Willing or not, Mashke and 40,000 other at-home providers are members of a labor partnership that represents people across Michigan who watch children from low-income families.
Two unions receive 1.15 percent of the state subsidies granted to those providers, or more than $1 million a year.
Mashke has given up about $100 this year, and while she says it’s not a huge amount of money, she’s among a small group of home-based providers suing in federal court to break free from organized labor.
“It’s the principle. It’s my constitutional rights,” she said.
The plaintiffs claim they were driven into the union and forced to support it financially even though they work at home, are hired by families and are not state employees.
In some cases, they are even related to the children in their care.
In 2006, the UAW and the American Federation of State, County and Municipal Employees, or AFSCME, were formally approved as partners in a union called Child Care Providers Together Michigan.

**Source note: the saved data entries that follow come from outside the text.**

Computed values

zirconium sulfide (Zr5S7) (space group #2) | r2SCAN | shear modulus: 57 GPa | Young's modulus: 140 GPa
yttrium vanadium oxide (Y2V2O7) (space group #2) | r²SCAN+U | shear modulus: 40 GPa | Young's modulus: 107 GPa
titanium tin oxide (TiSn7O16) (space group #71) | r2SCAN | shear modulus: 100 GPa | Young's modulus: 259 GPa
intermetallic Mn2Fe (space group #139) | r2SCAN | shear modulus: 40 GPa | Young's modulus: 106 GPa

formula; space group; method; remark; TO phonon at Γ [cm⁻¹]; experiment
rock salt barium monoxide; Fm-3m; SCAN; -; 102; zone-centre TO phonon 132 cm⁻¹ (cubic)
rhombohedral Sb2Te3; R-3m; revPBE; "it relaxed far from the starting structure; the highest polar mode's"; 155; -
LiH (lithium hydride); Fm-3m; HSE06+D3; -; 717; zone-centre TO phonon 592 cm⁻¹ (natural Li, infrared reflectivity)
CoTiO3 (cobalt(II) titanate); R-3; r²SCAN; the highest polar mode's; 670; -
cubic BaZrO3; Pm-3m; vdW-DF2; the highest polar mode's; 466; -
rock-salt CrN; Fm-3m; B3LYP; -; 365; -
rock salt niobium monocarbide; Fm-3m; revPBE; -; 508; zone-centre TO phonon 17 THz (zone-centre optical mode, TO and LO not distinguished)
rock-salt RbI; Fm-3m; LAK; -; 82.3; zone-centre TO phonon 74 cm⁻¹
TiS3 (titanium trisulfide); P2_1/m; PBE0; the highest polar mode's; 592; -
chalcopyrite ZGP; I-42d; r²SCAN+rVV10; the highest polar mode's; 398; -
chalcostibite CuSbS2; Pnma; PBE; the highest polar mode's; 321; -
rock salt sodium fluoride; -; revPBE+D3; -; 247; zone-centre TO phonon 244 cm⁻¹ (cubic)
CaF2 (calcium fluoride); Fm-3m; LDA; -; 278; zone-centre TO phonon 257 cm⁻¹ (infrared-active mode)
rock salt barium selenide; -; optB88-vdW; -; 108; zone-centre TO phonon 100 cm⁻¹
KI; Fm-3m; RPBE; -; 71.4; zone-centre TO phonon 101 cm⁻¹ (cubic)
3C-SiC; F-43m; r²SCANh; -; 808; zone-centre TO phonon 793 cm⁻¹ (3C (zincblende), inelastic X-ray scattering)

DFT results

HSE predicts that Ru3Zn (P4/mmm, no. 123) has a volume of 13 Å³ per atom. r²SCAN gives Ni3Ga (Pm-3m) a volume of 11 Å³ per atom.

{"compound": "Tl2HgSe4", "space_group": "Cmc21", "method": "r2SCAN+rVV10", "bulk modulus B [GPa]": 31}
{"compound": "CrMnCsTe2", "space_group": "No. 119", "method": "r2SCAN+rVV10", "total magnetic moment per atom [μB per atom]": 0.00}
Task: estimate the DFT (PBEsol) result for CoCu2Ni2 (R-3m).
Answer: net magnetic moment μ 0.5 μB/atom

Q: What does PBE+U give for CrCs2Ge3O9 (P-1)?
A: The net magnetic moment μ is 0.1 μB/atom.

Task: estimate the DFT (PBEsol) result for CHfSiV (R3m) (under 20 GPa).
Answer: net magnetic moment μ 0.1 μB/atom

Q: What does DFT (PBEsol) give for Co3Pd (P-6m2)?
A: The net magnetic moment μ is 1.3 μB/atom.

Q: What does DFT (PBEsol) give for Cl3FeRb (P63/mmc) ((0001) biaxial strain, ε = -2%)?
A: The net magnetic moment μ is 0.8 μB/atom.

Task: estimate the DFT (PBE) result for ilmenite-type manganese titanate ((0001) biaxial strain, ε = -4.5%).
Answer: net magnetic moment μ 0.0 μB/atom

Task: estimate the LAK result for PdPtSiV (Pmc21).
Answer: net magnetic moment μ 0.6 μB/atom

Q: What does PBE+U give for CrFe3O8Zn2 (R-3m)?
A: The net magnetic moment μ is 0.1 μB/atom.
MgCd2Zn3S6 in Cm, neutral antisite Zn on the Cd sublattice (Zn_Cd) (site 1 of 2), supercell of 36 atoms by r2SCAN meta-GGA -> mean radial shift ⟨Δr⟩ of the defect's first neighbours (negative if inward) -0.161 Å, largest displacement of a host atom 0.167 Å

Simulation summary

We ran r2SCAN+U and HSE06 on Ca₂O₆SnV in P2₁/c, No. 14 and found that its static dielectric constant ε0 is 24.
We ran PET-MAD-S 1.6 (machine-learned potential) on Ti5Ru3 (P4/mmm, #123) and found that its elastic constant C44 is 74.43 GPa, its Poisson's ratio (Hill average) is 0.259, its longitudinal speed of sound in a polycrystal is 5.723 km/s, its transverse speed of sound in a polycrystal is 3.262 km/s and its elastic Debye temperature is 436.0 K.

When BaSrAu4Al2Sn2 (Imma, #74) is calculated with r2SCAN, the energy of formation is -0.66 eV per atom.

When the Zr5NbC6 (010) surface (C2/m, #12) (4.9 Å thick) is calculated with optPBE-vdW, the work function is 3.58 eV.

When ScCl2Br (C2/m, #12) is calculated with rev-vdW-DF2, the bulk modulus is 17 GPa.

Only 15 percent of the providers cast ballots, but 92 percent were in favor.
The lawsuit, filed by the National Right to Work Legal Defense Foundation, claims that Gov. Jennifer Granholm, a Democrat, and her administration cleared the way for the union in exchange for valuable political support from the UAW and AFSCME.
Michigan is one of at least 16 states where unions are mandatory representatives of personal-care workers, according to National Right to Work.
The state and the unions have defended the arrangement as the legal result of a process that was blessed by the Michigan Employment Relations Commission.
They say there is no role for a federal judge to second-guess what has occurred.
Union attorney John West acknowledged it’s a “novel approach” to bring home-based workers under the labor umbrella.
“This is really a pretty important issue,” West said at a July 13 court hearing. “We have a problem that’s been festering for a long time in a lot of states where you have a large group of generally poorly paid, often not-very-well-trained employees.
“To try and resolve this issue and improve the situation, unions in a number of states have put a lot of effort into trying to organize these people, successfully in many instances,” he said.
And there are providers who say the union has been helpful. Elizabeth Hall, 61, who looks after three children at her home in suburban Detroit, said she was having trouble getting paid by the state but the UAW “cut a lot of corners and got right to the source. I was very elated.”
Robert Jonker, a federal judge in Grand Rapids, Mich., has ruled that the seven-month-old lawsuit can proceed, at least in the early stages.
The Mackinac Center for Public Policy, a Midland-based think tank that promotes free market capitalism, is suing in state court to stop the union on other grounds.
Mackinac Center lawyer Patrick Wright called it an “underhanded scheme.”
“It’s an interesting issue,” said Gary Chaison, professor of industrial relations at Clark University in Worcester, Mass.
“The idea is for unions like the UAW and AFSCME to have a fertile and expanding area to organize to offset the membership losses because of plant closings — in the case of the UAW — or state and city downsizing in the case of AFSCME,” he said.